I am trying to work out the 3D equation for a line describing a 3D vector field to visualize magnetic fields such that given a point in the vector field I can draw the field line that stems from that point.
A point in the vector field is defined by $f$ where: $$ f(x, y, z)=\sum_{i=0}^{n}\left(\frac{\lambda_i\cdot \begin{pmatrix} m_{ix} - x \\ m_{iy} - y \\ m_{iz} - z \end{pmatrix} }{(m_{ix} - x)^2 + (m_{iy} - y)^2 + (m_{iz} - z)^2}\right) $$ Here $n$ represents the number of magnetic poles where $m_{ix}, m_{iy}, m_{iz}$ are the positions of the given pole $i$ and $\lambda_i$ is some constant related to each pole.

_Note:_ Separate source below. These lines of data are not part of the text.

r2SCAN gives beta-Al2Ca3N4 a formation energy of -1.3 eV atom⁻¹.
r2SCAN+U+rVV10 gives TiCrBr6 (space group P-31c) a net magnetization of 0.0 Bohr magnetons per atom.
r2SCAN+U predicts that MnSn(PO4)2 (space group C2/m) has a site magnetic moment (max.) of 4.16 Bohr magnetons, a saturation magnetization of 0.00 T and an energy gain of the FM state over the most stable alternative spin configuration of -1 meV per magnetic atom.
derived from diffusion Monte Carlo on cohesion (with LDA's fixed nodes) and from the RPA on formation and cohesion (on r2SCAN's orbitals) predicts that BeLiP (space group P4/nmm) has an amount by which the random phase approximation underestimates the cohesive energy of 0.08 eV atom⁻¹.
r2SCANh predicts that Rb4As2S5 (space group Cc) has a formation energy of -1.0 eV atom⁻¹.
r2SCAN predicts that FeBa3SbO7 (space group Cmcm) has a shear modulus G of 57 GPa and a Young's modulus of 146 GPa.
r2SCAN gives MnLiGe (space group F-43m) a shear modulus G of 28 GPa and a Young's modulus of 72 GPa.
r2SCAN gives the (20-1) surface of Na2MnTiS4 (space group P2/m) a work function of 3.5 eV.
r2SCAN gives Al7Au3Tm (space group R-3c) a shear modulus G of 68 GPa and a Young's modulus of 171 GPa.
r2SCAN predicts that the (101) surface of chalcopyrite SnZnAs2 has a surface energy per unit area of 0.7 J/m².
r2SCAN predicts that WHgO4 (space group C2/c) has a net magnetization of 0.0 Bohr magnetons per atom.
r2SCAN predicts that the (20-21) surface of Ti2AlN (space group P63/mmc) has a surface energy per unit area of 2.0 J/m².
r2SCAN gives Zr5AgSn3 (space group P63/mcm) a calculated density of 7.80 g/cm^3, an energy relative to the most stable decomposition products of 13 meV/atom, a cohesive energy E_c of 5.10 eV atom⁻¹ and a Fermi-level density of states of 0.69 per eV per atom.
HSE06 predicts that ZnLaPO (space group P4/nmm) has a mean atomic volume of 18 Å³ per atom.
derived from the RPA on the spins' coupling (on r2SCAN+U's orbitals) predicts that murdochite-type Ni6MnO8 (space group Fm-3m) has a ΔE_RPA = E(FM) − E(lowest antiparallel order) of 95 meV per magnetic atom.
r2SCAN predicts that Li8Sb2Te (space group I4/mmm) has a net magnetization of 0.0 Bohr magnetons per atom.
r2SCAN predicts that Ni3B (space group Pnma) has a formation energy of -0.2 eV atom⁻¹. When it is measured, the formation enthalpy is -88.9 kJ/mol (orthorhombic, 298 K).
r2SCAN+rVV10 predicts that NaGeSbO5 (space group C2/c) has a bulk elastic modulus of 107 GPa.
the RPA on the bulk modulus (on r2SCAN's orbitals) predicts that Cd4HgS5 (space group R3m) has a B_0 (RPA) of 64.5 GPa.
r2SCAN+rVV10 gives KOH (space group Cmc21) a calculated VBM–CBM gap of 4.6 eV.
r2SCAN predicts that NaP5 (space group Pnma) has a shear modulus G of 22 GPa and a Young's modulus of 56 GPa.
derived from the RPA on the volume (on r2SCAN's orbitals) gives Mo2SeS3 (space group P3m1) a density calculated in the random-phase approximation of 5.50 g/cm^3.
r2SCAN+U predicts that Ti2PbSrO6 (space group Amm2) has a bulk elastic modulus of 111 GPa.
HSE06 predicts that ullmannite-type IrSbSe (space group P213) has a calculated smallest valence-to-conduction band separation at the same k-point of 2.06 eV.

Can also be re-written as: $$ f(\alpha) = \sum_{i=0}^{n}\left(\frac{\lambda_i(m_i-\alpha)}{||m_i-\alpha||^2}\right) $$ Where $\alpha$ is a point in space and $m_i$ is point where the magnetic pole is positioned.
Currently I am visualizing the field lines by starting at a given point, $\beta$ and stepping some amount $t$ in the direction of the vector field at that point so:
$$\beta=\beta + tf(\beta)$$
Converting this into the vector line equation you get:
$$ \frac{x-\beta_x}{f(\beta)_x}=\frac{y-\beta_y}{f(\beta)_y}=\frac{z-\beta_z}{f(\beta)_z} $$
Essentially describes a line in 3D where the direction is a function of $x,y,z$ (so a 3D curve, right?).
The problem is that, from here, if I want to find points along this curve I need to provide some value for either $x$, $y$ or $z$, however for a given value of $x$, $y$ or $z$ there might not be a valid solution (the point I selected does not exist on the curve). So to fix this I believe I'll need to parameterise the line equation such that given a value $t$ I get a point $x,y,z$ on the line but I have no idea how to accomplish this.